The Department for Transport (DfT) has confirmed that the new, lower rate for the Plug-in Car Grant has been implemented early after “exceptional demand”.
The Government announced earlier this month that the plug-in car grant would be be cut by £1,000 and no longer apply to hybrid cars with a range of less than 70 zero emission miles, from November 9.
It said the reduction in funding - from £4,500 to £3,500 - for the cleanest cars, and withdrawing the grant completely for the likes of the Mitsubishi Outlander PHEV and the Toyota Prius Plug-in, was a sign of its success.
The 22% cut in grant value for the cleanest cars also reflected the “recent reductions in the price of electric vehicles”, it claimed.
However, the DfT warned that it would be prepared to implement the new rate before November 9, if the news sparked a rush from buyers eager to qualify for the grant at current levels.
It has now reported that grant-eligible vehicles were sold at a rate that was more than six times higher than normal, causing officials to put the new, limited scheme in place on Sunday (October 21).
A spokesperson for the DfT said: "Following exceptional demand, the sales cap for all vehicles eligible for the grant has been reached, and the new grant rates are now in effect.
"These changes will allow us to focus support on zero-emission vehicles, such as pure electric and hydrogen fuel cell cars. Hybrid vehicles will continue to be supported through lower car tax rates, grants for charging infrastructure and local incentives such as free parking."
An average of 900 grants at the previous more generous levels were claimed each day since the changes were announced, compared with 140 during the first six months of 2018.
Steve Gooding, director of the RAC Foundation, said: “Whilst ministers might have fallen out of love with hybrid technology, this last-minute rush to showrooms suggests the reassurance of running in part on conventional fuel is attractive to buyers with range anxiety, especially when it comes at an attractive price.
“The big question is whether motorists’ enthusiasm for hybrids will hold up now that the plug has been pulled on the grant.”

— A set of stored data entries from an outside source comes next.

Magnetic moments of Mn5CoO8 (C2/m)

The starting structure is that of VMn5O8 (C2/m), with V replaced by Co.

Method
VASP relaxed the atoms and the lattice in PBE+U, with PBE PAW potentials (O, Mn_pv, Co), a 520 eV cutoff, Gaussian smearing of 0.05 eV, U = 3.9 eV on Mn d, U = 3.32 eV on Co d and 4×4×5 k-points along the computed cell's own vectors. r2SCAN was run once at that geometry, with no U, from the same starting spins. The spins are collinear and spin–orbit coupling is left out, so no moment has an orbital part. An atom's moment is the part within a sphere round it, so the atoms' moments needn't add up to the cell's. In a test, such moments on V to Ni lay typically 0.2 to 0.4 μB from measured ordered moments. In a test, a search of spin orders like the one below ended with antiparallel spins for three in four known antiferromagnets, and with parallel ones for seven in eight ferromagnets.

Computing times, on virtual CPUs of a shared server
Method | k-points | Work | Runs | Total CPU time
PBE+U (VASP) | 4×4×5 | 1 cell of 28 atoms, relaxed | 16 | 31 h
r2SCAN (VASP) | 4×4×5 | 1 cell of 28 atoms, fixed geometry | 1 | 4.7 h
A total includes any relaxation, mostly from another method's geometry, and further runs for band edges, spin states, other properties or references, whose cells and meshes can differ.

The PBE+U formation energy is against the pure elements, each relaxed by the same method but with no U on Mn or Co. It includes the fitted corrections of Wang et al. (2021) that the Materials Project uses: −0.687 eV for each O, −1.668 eV for each Mn and −1.638 eV for each Co. In a test on known compounds, such values lay typically 0.05 eV per atom from measured enthalpies, and over 0.18 in one case of ten. It doesn't show whether the crystal is stable against other compounds.

Structure
The crystal is monoclinic (C2/m). Its 28-atom cell in JSON:
{"lattice_angstrom": [[9.9603, -3.1694, -0.106], [9.9603, 3.1694, -0.106], [-1.0151, 0.0, 5.1279]], "species": ["O", "O", "O", "O", "O", "O", "O", "O", "O", "O", "O", "O", "O", "O", "O", "O", "Mn", "Mn", "Mn", "Mn", "Mn", "Mn", "Mn", "Mn", "Mn", "Mn", "Co", "Co"], "fractional": [[0.9349, 0.4214, 0.6104], [0.4214, 0.9349, 0.6104], [0.0651, 0.5786, 0.3896], [0.5786, 0.0651, 0.3896], [0.7795, 0.337, 0.9036], [0.337, 0.7795, 0.9036], [0.2205, 0.663, 0.0964], [0.663, 0.2205, 0.0964], [0.4252, 0.4252, 0.6087], [0.5748, 0.5748, 0.3913], [0.9473, 0.9473, 0.6594], [0.0527, 0.0527, 0.3406], [0.1746, 0.1746, 0.1327], [0.8254, 0.8254, 0.8673], [0.6867, 0.6867, 0.0923], [0.3133, 0.3133, 0.9077], [0.6391, 0.6391, 0.7384], [0.3609, 0.3609, 0.2616], [0.2424, 0.7576, 0.5], [0.7576, 0.2424, 0.5], [0.3808, 0.889, 0.2532], [0.889, 0.3808, 0.2532], [0.6192, 0.111, 0.7468], [0.111, 0.6192, 0.7468], [0.0, 0.0, 0.0], [0.5, 0.5, 0.0], [0.2126, 0.2126, 0.817], [0.7874, 0.7874, 0.183]]}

Devon Guy - 23/10/2018 12:09
Very disappointing and inconsistent messaging from government / HMRC, but should we be surprised? If nothing else this remarkable increase in demand shows there is a direct correlation between tax incentives and incentivising green transport (as Norway and other countries can testify).However, it is all a bit too late. An obvious compromise for HMRC would be to bring the electric /ULEV lower BIK tax reduction back to 2019/20, then offer EITHER the Plug in grant or lower BIK benefit. That way both individuals and businesses benefit equally and HMRC lose less revenue? What has also been ignored in HMRC's calculations is the increased VAT and other indirect tax benefits from increased car sales, to offset these grants / incentives schemes. A more business-like approach is desperately needed at HMRC.